* TRY IT:
Please quote exactly the lines below from the line containing "As 5.432 6.081 10.321" to the line containing "O -11.037 -6.305 7.271", both lines included, and nothing else.

Stored data:
+++++

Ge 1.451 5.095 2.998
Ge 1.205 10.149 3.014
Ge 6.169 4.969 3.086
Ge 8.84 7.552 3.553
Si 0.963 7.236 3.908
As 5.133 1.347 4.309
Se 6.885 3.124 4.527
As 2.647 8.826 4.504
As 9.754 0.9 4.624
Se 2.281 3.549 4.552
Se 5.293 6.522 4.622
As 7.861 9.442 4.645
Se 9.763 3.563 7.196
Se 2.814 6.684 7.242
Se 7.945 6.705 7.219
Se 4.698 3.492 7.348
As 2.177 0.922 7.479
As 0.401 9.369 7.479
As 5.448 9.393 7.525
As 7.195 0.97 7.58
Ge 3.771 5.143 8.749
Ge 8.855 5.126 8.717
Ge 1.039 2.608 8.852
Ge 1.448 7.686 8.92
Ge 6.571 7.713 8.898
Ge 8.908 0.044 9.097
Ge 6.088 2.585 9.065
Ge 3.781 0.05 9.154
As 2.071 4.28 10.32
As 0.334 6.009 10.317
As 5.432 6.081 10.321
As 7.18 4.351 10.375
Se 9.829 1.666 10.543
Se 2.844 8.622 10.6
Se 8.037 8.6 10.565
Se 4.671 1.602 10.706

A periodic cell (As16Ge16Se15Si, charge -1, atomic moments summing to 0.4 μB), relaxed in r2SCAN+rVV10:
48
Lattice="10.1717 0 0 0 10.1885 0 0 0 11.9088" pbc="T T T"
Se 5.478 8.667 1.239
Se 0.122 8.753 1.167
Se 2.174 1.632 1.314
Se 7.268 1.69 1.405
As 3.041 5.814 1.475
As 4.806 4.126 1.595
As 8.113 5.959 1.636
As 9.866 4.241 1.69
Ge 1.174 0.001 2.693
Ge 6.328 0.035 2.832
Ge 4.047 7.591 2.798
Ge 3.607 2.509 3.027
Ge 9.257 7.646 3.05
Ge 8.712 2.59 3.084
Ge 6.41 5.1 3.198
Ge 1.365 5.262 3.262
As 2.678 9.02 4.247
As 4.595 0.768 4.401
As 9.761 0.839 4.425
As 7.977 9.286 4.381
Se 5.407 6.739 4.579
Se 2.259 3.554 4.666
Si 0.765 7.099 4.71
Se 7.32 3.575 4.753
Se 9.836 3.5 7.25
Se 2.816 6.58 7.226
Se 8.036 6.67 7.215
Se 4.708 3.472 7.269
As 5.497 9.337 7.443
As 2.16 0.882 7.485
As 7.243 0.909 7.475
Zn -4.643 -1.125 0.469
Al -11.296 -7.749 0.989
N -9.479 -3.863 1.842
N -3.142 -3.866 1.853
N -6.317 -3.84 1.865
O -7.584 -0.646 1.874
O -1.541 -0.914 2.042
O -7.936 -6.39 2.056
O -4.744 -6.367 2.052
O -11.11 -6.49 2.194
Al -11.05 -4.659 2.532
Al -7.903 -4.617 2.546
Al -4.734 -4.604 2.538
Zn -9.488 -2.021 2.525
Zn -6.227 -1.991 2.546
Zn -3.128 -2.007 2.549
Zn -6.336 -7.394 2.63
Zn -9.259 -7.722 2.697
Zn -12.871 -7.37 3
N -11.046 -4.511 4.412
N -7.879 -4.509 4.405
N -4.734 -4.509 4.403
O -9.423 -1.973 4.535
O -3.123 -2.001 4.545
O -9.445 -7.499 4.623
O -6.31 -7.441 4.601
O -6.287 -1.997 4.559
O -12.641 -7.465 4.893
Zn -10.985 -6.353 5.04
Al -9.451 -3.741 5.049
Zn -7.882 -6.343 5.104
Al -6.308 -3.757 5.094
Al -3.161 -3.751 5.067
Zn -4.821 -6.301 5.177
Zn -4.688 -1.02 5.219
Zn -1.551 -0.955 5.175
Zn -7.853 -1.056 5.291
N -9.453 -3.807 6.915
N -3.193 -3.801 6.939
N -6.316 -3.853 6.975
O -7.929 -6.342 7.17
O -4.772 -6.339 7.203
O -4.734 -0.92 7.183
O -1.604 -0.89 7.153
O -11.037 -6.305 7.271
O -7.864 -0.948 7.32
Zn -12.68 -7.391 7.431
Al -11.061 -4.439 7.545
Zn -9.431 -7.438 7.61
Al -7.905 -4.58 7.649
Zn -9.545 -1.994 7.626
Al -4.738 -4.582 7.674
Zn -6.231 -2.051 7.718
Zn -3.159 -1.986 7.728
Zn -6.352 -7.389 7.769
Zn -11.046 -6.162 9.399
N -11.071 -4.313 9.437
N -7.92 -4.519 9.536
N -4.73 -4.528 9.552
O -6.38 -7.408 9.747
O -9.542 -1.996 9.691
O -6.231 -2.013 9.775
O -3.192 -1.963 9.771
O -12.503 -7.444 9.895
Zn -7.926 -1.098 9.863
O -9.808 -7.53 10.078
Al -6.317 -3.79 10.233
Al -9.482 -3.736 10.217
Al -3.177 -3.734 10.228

+++++

* FINISHED TASK:
As 5.432 6.081 10.321
As 7.18 4.351 10.375
Se 9.829 1.666 10.543
Se 2.844 8.622 10.6
Se 8.037 8.6 10.565
Se 4.671 1.602 10.706

A periodic cell (As16Ge16Se15Si, charge -1, atomic moments summing to 0.4 μB), relaxed in r2SCAN+rVV10:
48
Lattice="10.1717 0 0 0 10.1885 0 0 0 11.9088" pbc="T T T"
Se 5.478 8.667 1.239
Se 0.122 8.753 1.167
Se 2.174 1.632 1.314
Se 7.268 1.69 1.405
As 3.041 5.814 1.475
As 4.806 4.126 1.595
As 8.113 5.959 1.636
As 9.866 4.241 1.69
Ge 1.174 0.001 2.693
Ge 6.328 0.035 2.832
Ge 4.047 7.591 2.798
Ge 3.607 2.509 3.027
Ge 9.257 7.646 3.05
Ge 8.712 2.59 3.084
Ge 6.41 5.1 3.198
Ge 1.365 5.262 3.262
As 2.678 9.02 4.247
As 4.595 0.768 4.401
As 9.761 0.839 4.425
As 7.977 9.286 4.381
Se 5.407 6.739 4.579
Se 2.259 3.554 4.666
Si 0.765 7.099 4.71
Se 7.32 3.575 4.753
Se 9.836 3.5 7.25
Se 2.816 6.58 7.226
Se 8.036 6.67 7.215
Se 4.708 3.472 7.269
As 5.497 9.337 7.443
As 2.16 0.882 7.485
As 7.243 0.909 7.475
Zn -4.643 -1.125 0.469
Al -11.296 -7.749 0.989
N -9.479 -3.863 1.842
N -3.142 -3.866 1.853
N -6.317 -3.84 1.865
O -7.584 -0.646 1.874
O -1.541 -0.914 2.042
O -7.936 -6.39 2.056
O -4.744 -6.367 2.052
O -11.11 -6.49 2.194
Al -11.05 -4.659 2.532
Al -7.903 -4.617 2.546
Al -4.734 -4.604 2.538
Zn -9.488 -2.021 2.525
Zn -6.227 -1.991 2.546
Zn -3.128 -2.007 2.549
Zn -6.336 -7.394 2.63
Zn -9.259 -7.722 2.697
Zn -12.871 -7.37 3
N -11.046 -4.511 4.412
N -7.879 -4.509 4.405
N -4.734 -4.509 4.403
O -9.423 -1.973 4.535
O -3.123 -2.001 4.545
O -9.445 -7.499 4.623
O -6.31 -7.441 4.601
O -6.287 -1.997 4.559
O -12.641 -7.465 4.893
Zn -10.985 -6.353 5.04
Al -9.451 -3.741 5.049
Zn -7.882 -6.343 5.104
Al -6.308 -3.757 5.094
Al -3.161 -3.751 5.067
Zn -4.821 -6.301 5.177
Zn -4.688 -1.02 5.219
Zn -1.551 -0.955 5.175
Zn -7.853 -1.056 5.291
N -9.453 -3.807 6.915
N -3.193 -3.801 6.939
N -6.316 -3.853 6.975
O -7.929 -6.342 7.17
O -4.772 -6.339 7.203
O -4.734 -0.92 7.183
O -1.604 -0.89 7.153
O -11.037 -6.305 7.271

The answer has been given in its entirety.